# WHAT YOU HAVE TO DO
Using the text on activity cancellation and provider migration, answer these questions.
(a) When are the cancel flags set, according to the note on `CancelInstance`?
(b) In the SQLite provider plan, which table does the migration extend, and with what columns?
(c) Which file is given as an example of the new provider validation module?

# READING TEXT
== Segment start ==

Alternatively, a `delete_instance` management API could directly set `cancel_requested=true` on all worker_queue rows for that instance (bypassing the runtime), but this adds complexity and couples management operations to the cancellation mechanism.

**Note:** `CancelInstance` is asynchronous - it enqueues a work item that the runtime processes on its next turn. It does not synchronously set cancel flags. The flags are set when the runtime processes the `CancelInstance` work item and calls `ack_orchestration_item` with the `activity_cancels` list.

---

## Migration plan (providers)

### SQLite provider (in this repo)

- Add migration to extend `worker_queue` with identity + cancel columns.
- Update enqueue path to populate identity columns for `ActivityExecute`.
- Update fetch/renew to return `CancelInfo`.
- Update ack_orchestration_item implementation to apply `activity_cancels` set-based.
- Remove execution-status lookups for worker operations.

### Postgres provider (`duroxide-pg`)

- Add migration extending `worker_queue` similarly.
- Update stored procedures:
  - enqueue worker work to populate identity columns
  - fetch/renew to return cancel metadata and stop returning execution state
  - ack_orchestration_item procedure signature updated to accept cancellation batch payload and apply set-based updates
- Remove the "execution state support" procedure logic (previously derived from `executions.status`).

---

## Testing changes

### Remove/replace existing provider validation tests

Current validations asserting `ExecutionState` behavior become obsolete:

- `src/provider_validation/cancellation.rs` tests:
  - `fetch_work_item` returns `ExecutionState::{Running,Terminal,Missing}`
  - `renew_work_item_lock` returns `ExecutionState::{Running,Terminal,Missing}`

These should be removed or rewritten to validate the new cancel-flag semantics.

### New provider validation coverage (unit/validation tests)

Add a new provider validation module, e.g. `src/provider_validation/activity_cancel_flags.rs`, covering:

1. **Fetch surfaces cancel flag**
   - Enqueue an `ActivityExecute` row.
   - Mark `cancel_requested=true` transactionally (via the provider path used by ack).
   - `fetch_work_item` must surface `CancelInfo.cancel_requested=true`.

2. **Renew surfaces cancel flag**
   - Fetch an activity to obtain `lock_token`.
   - Mark `cancel_requested=true`.
   - `renew_work_item_lock` must return `cancel_requested=true`.

== Segment end ==

# DATA SHOWN
== Segment start ==

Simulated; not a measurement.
{"formula": "YGeSbO5", "space_group": "Pbca", "property": "effective masses", "method": {"name": "r²SCAN without spin–orbit coupling or phonons, as the bare bands' conductivity masses, averaged over each edge's carriers at 300 K", "program": "The DFT code and BoltzTraP2 26.3.1", "known_error": "We have no test on bands as narrow as its holes', whose masses depend strongly on the functional, and whose real carriers often hop as small polarons, while in our tests the electrons' masses of 12 semiconductors were 8% off HSE06's."}, "notes": ["A carrier's mass is the harmonic mean over directions.", "The distance to the next band is the least at one k-point, among the states within 0.1 eV of the edge.", "Spin–orbit coupling on its heavy atoms can change the masses markedly.", "Coordinates of k are in the reciprocal axes of the conventional cell.", "The remaining notes are on the crystal's structure and ground state.", "The gap in r²SCAN is typically 20 to 30% too narrow, by our tests."], "structure": {"cell": {"a": 5.301, "b": 15.16, "c": 10.972}, "sites": [["Y", "8c", 0.007, 0.052, 0.1407], ["Ge", "8c", 0.0116, 0.1, 0.5949], ["Sb", "8c", 0.057, 0.7342, 0.1525], ["O", "8c", 0.0661, 0.2018, 0.6711], ["O", "8c", 0.1404, 0.5238, 0.8116], ["O", "8c", 0.1723, 0.6252, 0.0352], ["O", "8c", 0.1934, 0.563, 0.5425], ["O", "8c", 0.2413, 0.1544, 0.2649]], "relaxed_in": "r²SCAN", "starting_structure": "a guess, made by putting other elements into another crystal's structure, and relaxing or resizing it with learned potentials"}, "values": {"electron_mass_mₑ": 0.63, "electron_masses_by_direction_mₑ": {"along b": 0.59, "along c": 0.61, "along a": 0.69}, "electron_density_of_states_mass_mₑ": 0.61, "effective_density_of_conduction_states_at_300_K_per_cm3": 1.2e+19, "conduction_bottom_at": "Γ", "distance_to_the_next_conduction_band_eV": 0.37, "hole_mass_mₑ": 4.0, "hole_masses_by_direction_mₑ": {"along b": 2.6, "along c": 3.5, "along a": 12}, "hole_density_of_states_mass_mₑ": 6.0, "effective_density_of_valence_states_at_300_K_per_cm3": 3.7e+20, "valence_top_at": "near k = (0.25, 0, 0)", "distance_to_the_next_valence_band_eV": 0.0}, "ground_state": {"method": "r²SCAN", "program": "dft", "energy_above_hull_meV_per_atom": 0, "magnetic_order": "none"}, "run_times": {"this_property": ["r²SCAN single point with band energies, 7 runs (64 atoms, 16 k-points): from 19 s (bands at 1 k-point) to 3.7 min (bands at 320 k-points) on 16 vCPUs (AMD EPYC), summing to 13 min.", "BoltzTraP2, band interpolation and Boltzmann transport (64 atoms, 12 bands, 396 irreducible k-points): 6 s on 4 vCPUs (Intel Xeon).", "Together these used 3.5 vCPU-hours."]}}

== Segment end ==

# RESULT BELOW
(a) When the runtime processes the `CancelInstance` work item and calls `ack_orchestration_item` with the `activity_cancels` list.
(b) `worker_queue`, with identity + cancel columns.
(c) `src/provider_validation/activity_cancel_flags.rs`